German independent Wintershall is already active in a “key project for Argentina” in the country’s waters off the coast of Tierra del Fuego, company spokeswoman Ulrike Sasse told NGW. The firm has been producing from the Vega Pleyade gas and condensate field since February 2016, alongside partners Total and Pan American South, Sasse said.

The field “is the southernmost platform in the world,” she added, but was unable to comment further on the operational status quo in the area. Total, which operates the field, was also unable to comment.

Vega Pleyade, one of the largest offshore fields in Argentina, has a production capacity of 10mn m³/day. It is in the Cuenca Marina Austral 1 (CMA-1) concession. Through the CMA-1 concession, Total also operates the onshore Ara and Canadon Alfa fields and the offshore Hidra, Kaus, Argo, Carina and Aries fields – all in Tierra del Fuego. Total’s total output from the region is estimated to be 22mn m³/d.

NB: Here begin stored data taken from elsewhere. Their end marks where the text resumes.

Relaxed structures: Cs2CaSe2

One point defect at a time was put into Cs2CaSe2: Ca vacancy; Cs vacancy; O interstitial. The perfect cell has 30 atoms. Its lattice was held, and the atoms relaxed.

Cs2CaSe2 (C2/c), relaxed in PBEsol:
{"group": "C2/c", "cell": {"a": 10.693, "b": 14.173, "c": 7.242, "beta": 132.54}, "sites": [["Ca", "4e", 0, 0, 0.25], ["Cs", "8f", 0.1458, 0.3508, 0.6458], ["Se", "8f", 0.2004, 0.1031, 0.7001]]}

A neutral Ca vacancy in Cs2CaSe2 (C2/c), 30-atom cell, spin-polarized, relaxed in PBEsol:
{"group": "C2", "cell": {"a": 10.711, "b": 14.173, "c": 16.477, "beta": 104.08}, "sites": [["Ca", "2a", 0, 0.5788, 0], ["Ca", "4c", 0.1587, 0.579, 0.8329], ["Ca", "4c", 0.1727, 0.0855, 0.3317], ["Cs", "4c", 0.0065, 0.7324, 0.6336], ["Cs", "4c", 0.0196, 0.9274, 0.1314], ["Cs", "4c", 0.1213, 0.2304, 0.6617], ["Cs", "4c", 0.1581, 0.428, 0.2026], ["Cs", "4c", 0.1773, 0.2266, 0.9562], ["Cs", "4c", 0.2237, 0.4574, 0.466], ["Se", "4c", 0.039, 0.9765, 0.6596], ["Se", "4c", 0.0611, 0.6792, 0.1523], ["Se", "4c", 0.1059, 0.4819, 0.6795], ["Se", "4c", 0.1244, 0.1824, 0.1787], ["Se", "4c", 0.2159, 0.4752, 0.9831], ["Se", "4c", 0.2238, 0.207, 0.4686]]}

A neutral Cs vacancy in Cs2CaSe2 (C2/c), 30-atom cell, spin-polarized, relaxed in PBEsol:
29
Lattice="-3.9425 -7.0867 -3.6246 -3.9425 7.0867 -3.6246 7.8667 0 -14.4782" pbc="T T T"
Ca -0.099 0.09 -19.893
Cs 2.965 -2.077 -18.469
Se 1.623 1.445 -18.124
Ca 0.025 -0.001 -16.318
Cs 2.793 2.209 -14.55
Cs 5.091 -2.133 -14.508
Se 1.619 -1.388 -14.481
Se -1.58 1.508 -14.549
Se 6.244 1.544 -14.486
Se 2.274 5.711 -14.46
Cs 1.047 -4.886 -14.42
Ca 0.027 0.103 -12.717
Se -1.54 -1.459 -11.056
Cs 2.733 -2.067 -10.882
Cs -2.842 2.147 -10.903
Cs -1.3 -4.985 -10.789
Se 1.491 1.48 -10.769
Cs 1.107 5.008 -10.822
Ca -0.144 -0.099 -9.045
Se -2.351 -5.843 -7.331
Se 1.603 -1.495 -7.345
Cs -5.013 2.012 -7.285
Se -6.469 -1.451 -7.179
Se -1.507 1.472 -7.159
Cs -0.959 4.947 -6.792
Ca -0.068 -0.274 -5.444
Cs -2.689 2.145 -3.662
Se -1.531 -1.586 -3.449
Ca -0.029 0.034 -1.782

A neutral O interstitial in Cs2CaSe2 (C2/c), 30-atom cell, relaxed in PBEsol:
31
Lattice="-3.9425 -7.0867 -3.6246 -3.9425 7.0867 -3.6246 7.8667 0 -14.4782" pbc="T T T"
Ca -0.047 0.039 -19.948
Cs 2.489 -2.26 -18.12
Se 1.54 1.461 -18.104
Ca -0.058 0 -16.303
Se 6.222 1.348 -14.569
Se 1.48 -1.518 -14.505
Se -1.643 1.42 -14.474
Cs 2.732 2.05 -14.502
Se 2.361 5.592 -14.505
Cs 1.065 -5.03 -14.44
Cs 4.957 -2.126 -14.349
Ca -0.052 -0.045 -12.666
Se -1.607 -1.517 -10.858
Cs -2.853 2.009 -10.856
Cs 1.148 4.911 -10.851
Cs -1.245 -5.039 -10.8
Cs 2.743 -2.169 -10.797
Se 1.532 1.398 -10.849
Ca -0.031 -0.07 -9.018
Cs -2.882 -2.139 -7.366
Se 1.574 -1.569 -7.261
Cs -5.087 2.228 -7.277
Cs -1.203 4.845 -7.277
Se -2.43 -5.631 -7.249
Se -6.291 -1.44 -7.197
Se -1.587 1.325 -7.158
Ca 0.008 -0.223 -5.34
Cs -2.784 2.182 -3.659
O -0.167 -1.701 -3.596
Se -2.01 -1.424 -3.603
Ca 0.008 -0.179 -1.887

Nonetheless, capacity in Tierra del Fuego is constrained by pipeline bottlenecks. One main pipeline, which transports gas to market in Buenos Aires nearly 3,000 miles away, is reportedly already running at full capacity. 

Infrastructure deficiencies, alongside the potential for social protest, are two areas that threaten to hold back Argentina’s progress. The country’s energy industry has come a long way in the last two years, but it still needs to consolidate some key areas to be able to move forward with confidence.